We then turned to the pitches. Each group sat across from the rest of the class and tried to convey its narratives quickly. Each group tended to have over-ambitious storylines that involve death and insanity (an accurate portrait of modern-day America). Los Jefes's pitch turned our school into an insane asylum with the use of Photoshop. It also ended with a scene where an imaginary friend kills a young man inside of an abandoned caboose. Our delusional heroine(?) emerges from the window of the train car with her hands covered with blood and walks off with her arm over the imaginary friend's shoulders. Bad Horse Productions shared their Black Swan-esque demented doll idea. I recommended that they ultimately hold some doll auditions and film them for the director's cut DVD. Afterglow Pictures insists upon fashioning a film involving a cocaine dealer, a stabbing, a gunfight, and, incongruously, a young femme fatale who manipulates the smitten hero into trying to obtaining alcohol for her, no doubt all before breakfast.
Then, we wrote and storyboarded. I was struck by the sense of languor amongst some of the students. One director thought it would be best to not include dialogue.
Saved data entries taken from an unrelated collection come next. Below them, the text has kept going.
Formula; Symmetry; Case; Theory; Remark; Result; experimental value
NbSe2; P-6m2, hexagonal; -; r2SCAN+rVV10; -; "calculated monolayer bandgap Eg 0.08 eV; calculated smallest monolayer direct gap within a single spin channel 1.24 eV"; -
BaGeS3; P21/c; -; r2SCAN+rVV10; -; "Ge–S nearest-neighbor distance 2.17 angstrom; Ba–S nearest-neighbor distance 3.11 angstrom"; -
beta′-TaRu(001) slab; -; half a layer of Ru termination above Ta; r2SCAN; -; average surface stress (fxx + fyy)/2 (positive in tension) 2.5 N/m; -
RbZnBe3F9; P-6c2, hexagonal; O_{F} center, Wyckoff site 6k, x = 0.42, y = 0.28, z = 0.25; r2SCAN with HSE06 band edges; -; "zero-phonon line for electron capture in charge state 0 4.44 eV; relaxation energy for electron capture in charge state 0 1.85 eV; average phonon energy ⟨ħω⟩ for electron trapping at a defect of charge 0 88 meV; lower bound on the Huang–Rhys factor S for electron capture in charge state 0 20.9; classical nonradiative multiphonon (NMP) barrier for electron capture in charge state 0 0.90 eV; PL peak position for radiative electron capture by the 0 charge state 2.59 eV"; -
HfAg; P4/nmm; (001) surface, ending in Ag over Hf; r2SCAN; -; work function 4.16 eV; -
AgBi2Se3Cl; P21/m; O on Cl's site; HSE06; -; "trap level Et − Ev (0/-) 0.00 eV; trap depth Ec − Et (0/-) 1.10 eV"; -
R-Nb2O5(100) slab; -; O termination above NbO, from the bulk band edges; HSE06; -; EA 4.25 eV; Nb2O5 (phase not stated): electron affinity = 4.25 eV (from conduction band minimum versus vacuum)
monoclinic HfO2; P21/c, monoclinic; Sn_{Hf}–Ba_{Hf} complex; PBE0; "the host may rearrange around Ba_Hf–Sn_Hf(0); the host may rearrange around Ba_Hf(0)"; association energy ((Ba_{Hf}–Sn_{Hf})^0 formed from Ba_{Hf}^0 + Sn_{Hf}^0, > 0 is attractive) 0.63 eV; -
CaTa2O6; Pnma; (010) surface, ending in half a plane of CaO2 over O; r2SCAN; -; "occupied surface-state energy relative to the VBM 0.33 eV; average surface stress (fxx + fyy)/2 (positive in tension) 0.8 N/m"; -
Ba3Al3As5; R-3c, rhombohedral; C_{As} center, 36f site at (0.06, 0.2, 0.31), most favorable growth conditions for the defect; r2SCAN+rVV10 with HSE06 band edges; further charges may be stable; "defect formation energy ΔHD,q (q = 0, EF = EV) 2.31 eV; defect formation energy ΔHD,q (q = -1, EF = EV) 2.64 eV"; -
Bi2WO6; C2/m; (001) surface, ending in Bi over O, from the bulk band edges; HSE06; -; EA 2.89 eV; -
2H-BaNiO3; -; O_{i} center, growth conditions most conducive to defect formation; r2SCAN with HSE06 band edges; further charges may be stable; midgap formation energy 2.49 eV; -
DFT results

AsS₂ in C2/m, #12
functional: r2SCAN+rVV10
computed Kane energy parameter of the lowest vertical band-to-band transition: 1.41 eV
computed optical absorption edge minus bandgap: 0.31 eV

Ga2TeSe2 in I41md
functional: r2SCAN meta-GGA
computed Kane energy parameter of the lowest vertical band-to-band transition: 0.15 eV

zinc-blende CdSe in F-43m, gap: G0W0, wavelength: 589, thickness: 50
functional: r2SCAN meta-GGA
computed Kane energy parameter of the lowest vertical band-to-band transition: 10.20 eV

BaZnGaF₇ in P2₁/c, #14, gap: HSE06, wavelength: 589, thickness: 500
functional: r2SCAN meta-GGA
computed Kane energy parameter of the lowest vertical band-to-band transition: 0.00 eV

Sr₂Cu₂ZrS₅ in C2/m, #12
functional: r2SCAN meta-GGA
computed Kane energy parameter of the lowest vertical band-to-band transition: 0.02 eV

Sb3AsTe6 in P21/m
functional: r2SCAN+D4
computed Kane energy parameter of the lowest vertical band-to-band transition: 0.51 eV

Rb₂LiNbSe₄ in Fddd, #70
functional: r2SCAN+rVV10
computed Kane energy parameter of the lowest vertical band-to-band transition: 0.11 eV

Na₃LiGa₄Si₈O₂₄ in P2, #3
functional: r2SCAN meta-GGA
computed Kane energy parameter of the lowest vertical band-to-band transition: 1.53 eV

YAgW₂O₈ in C2/m, #12
functional: r2SCAN meta-GGA
computed Kane energy parameter of the lowest vertical band-to-band transition: 0.02 eV

cubic KTaO₃
functional: r2SCAN meta-GGA
computed Kane energy parameter of the lowest vertical band-to-band transition: 1.79 eV

NaSi2N3 in Cmc21
functional: r2SCAN meta-GGA
computed Kane energy parameter of the lowest vertical band-to-band transition: 0.09 eV

defect chalcopyrite ZnGa₂S₄
functional: r2SCAN meta-GGA
computed Kane energy parameter of the lowest vertical band-to-band transition: 10.37 eV

Sb₅O₇I in Pnn2, #34
functional: r2SCAN meta-GGA
computed Kane energy parameter of the lowest vertical band-to-band transition: 0.27 eV

Ca2CdP2 in Cmc21
functional: r2SCAN meta-GGA
computed Kane energy parameter of the lowest vertical band-to-band transition: 0.44 eV

SrCu₂O₂ in I4₁/amd, #141
functional: r2SCAN+rVV10
computed Kane energy parameter of the lowest vertical band-to-band transition: 3.66 eV

willemite-type Zn₂GeO₄, gap: own, wavelength: 589, thickness: 500
functional: r2SCAN meta-GGA
computed Kane energy parameter of the lowest vertical band-to-band transition: 0.00 eV

Sr₂CuGaO₃S in P4/nmm, #129
functional: r2SCAN meta-GGA
computed Kane energy parameter of the lowest vertical band-to-band transition: 0.49 eV

Cu3ZnV4O14 in P1, gap: HSE06, wavelength: 589, thickness: 500
functional: r2SCAN+U
computed Kane energy parameter of the lowest vertical band-to-band transition: 0.01 eV

pseudowollastonite-type SrGeO₃ in C2/c, #15
functional: r2SCAN meta-GGA
computed Kane energy parameter of the lowest vertical band-to-band transition: 0.01 eV

YAlN₂ in Pna2₁, #33
functional: r2SCAN meta-GGA
computed Kane energy parameter of the lowest vertical band-to-band transition: 0.01 eV

Y₄O₄S₃ in Cm, #8
functional: r2SCAN meta-GGA
computed Kane energy parameter of the lowest vertical band-to-band transition: 6.34 eV

wollastonite-type CaGeO₃, gap: HSE06, wavelength: 589, thickness: 500
functional: r2SCAN meta-GGA
computed Kane energy parameter of the lowest vertical band-to-band transition: 0.55 eV

Ag₂SiS₃ in P2₁/c, #14
functional: r2SCAN+rVV10
computed Kane energy parameter of the lowest vertical band-to-band transition: 0.00 eV

ZnCo3Fe8O16 in P-4m2
functional: r2SCAN+U
computed Kane energy parameter of the lowest vertical band-to-band transition: 0.12 eV
computed optical absorption edge minus bandgap: 1.27 eV
birefringence at a wavelength of 589 nm: 0.001
refractive index n (λ = 589 nm): 2.53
Ir4Mn5 (I4/mmm), under 12 GPa pressure; MACE-MPA-0 (machine-learned potential) (remark: not the ground state); atomic volume 12 A^3/atom
VNb8 (I4/mmm), -2.4% uniaxial strain parallel to [001]; DFT-PBEsol; atomic volume 17 A^3/atom
Al4Pd5Mg (P4/mmm), ε_biax = -1% in the (100) plane; DFT-PBEsol; atomic volume 14 A^3/atom
CdClI (C2/m); r2SCAN+rVV10; atomic volume 31 A^3/atom
Hf6AlGaN2 (Amm2), +0.8% uniaxial strain along [001]; BEEF-vdW; atomic volume 17 A^3/atom
ordered In0.625Ga0.375N (C2/m); DFT (r2SCAN); atomic volume 11 A^3/atom
ordered La2Ru2Al0.5Ga0.5 (C2), ε_biax = -2.4% in the (100) plane; DFT-PBEsol; atomic volume 21 A^3/atom
C10H14O4Pt (P-1); rVV10; atomic volume 9 A^3/atom [experiment: volume 9.54 Å³/atom (200 K, diffraction)]
BiPtS (P213); DFT-PBEsol; atomic volume 21 A^3/atom
ordered BaS0.5Te0.5 (P4/nmm); PBEsol+D3(BJ); atomic volume 39 A^3/atom
HgCd3Se2Te2 (R3m), -2% biaxial strain in the (10-10) plane; DFT (r2SCAN); atomic volume 32 A^3/atom
Ag5Si (Amm2); DFT (r2SCAN); atomic volume 17 A^3/atom
F (Pbca); DFT (LDA); atomic volume 12 A^3/atom
GeI3 (R-3), under 8 GPa pressure; HSE06+D3; atomic volume 30 A^3/atom
ordered Ga0.75Al0.25P0.5As0.5 (Fmm2), ε_biax = +1% in the (100) plane; GFN1-xTB (tight binding); atomic volume 23 A^3/atom
AlInCaSe4 (I-4), ε_biax = -1% in the (100) plane; SevenNet-l3i5+D3(BJ) (machine-learned potential); atomic volume 28 A^3/atom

Compound	Space group	System	Theory	Remark	Binding energy to the step (from its best terrace site to its best step site, positive if it gathers at steps) [eV]	Change in the step energy per length (on moving the Al from the terrace to the step) [meV/Å]	Log10 of the ratio of its best step site's occupancy to its best terrace site's (dilute Boltzmann estimate at 25 °C)	Log10 of the ratio of its best step site's occupancy to its best terrace site's (dilute Boltzmann estimate at 200 °C)	Log10 of the ratio of its best step site's occupancy to its best terrace site's (dilute Boltzmann estimate at 400 °C)
copper	No. 225	Al solute atom at the (100) surface, on unreconstructed stepped (9 -1 1) with 11.4 Å terraces and step edges parallel to [011], one Al every 7.6 Å along the step direction	RPBE on rescaled PBEsol geometries	not checked against measurements	0.10	-13	1.7	1.1	0.8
r²SCAN+U+rVV10 predicts that Co3Ge2O5Cl4 [Cm] has a B0 of 52 GPa. r²SCAN+rVV10 predicts that Ca3MgTe4 [R-3m] has a volume per atom of 30.4 Å3/atom.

"Not include dialogue?" I asked.
"Yes."
"How will your characters communicate?"
"By using gestures."
(pause)
"I think that you should use dialogue."
In the scene, a real estate broker sells a house to a brother and a sister, so he says "Please pay the mortgage every second Thursday." Then he walks away, looking aghast and happy, no doubt due to having successfully avoided the spooky doll up the attic.
I asked, "Do the brother and sister say anything back to the broker?" The students in the group looked at me. "How about `Thanks!'"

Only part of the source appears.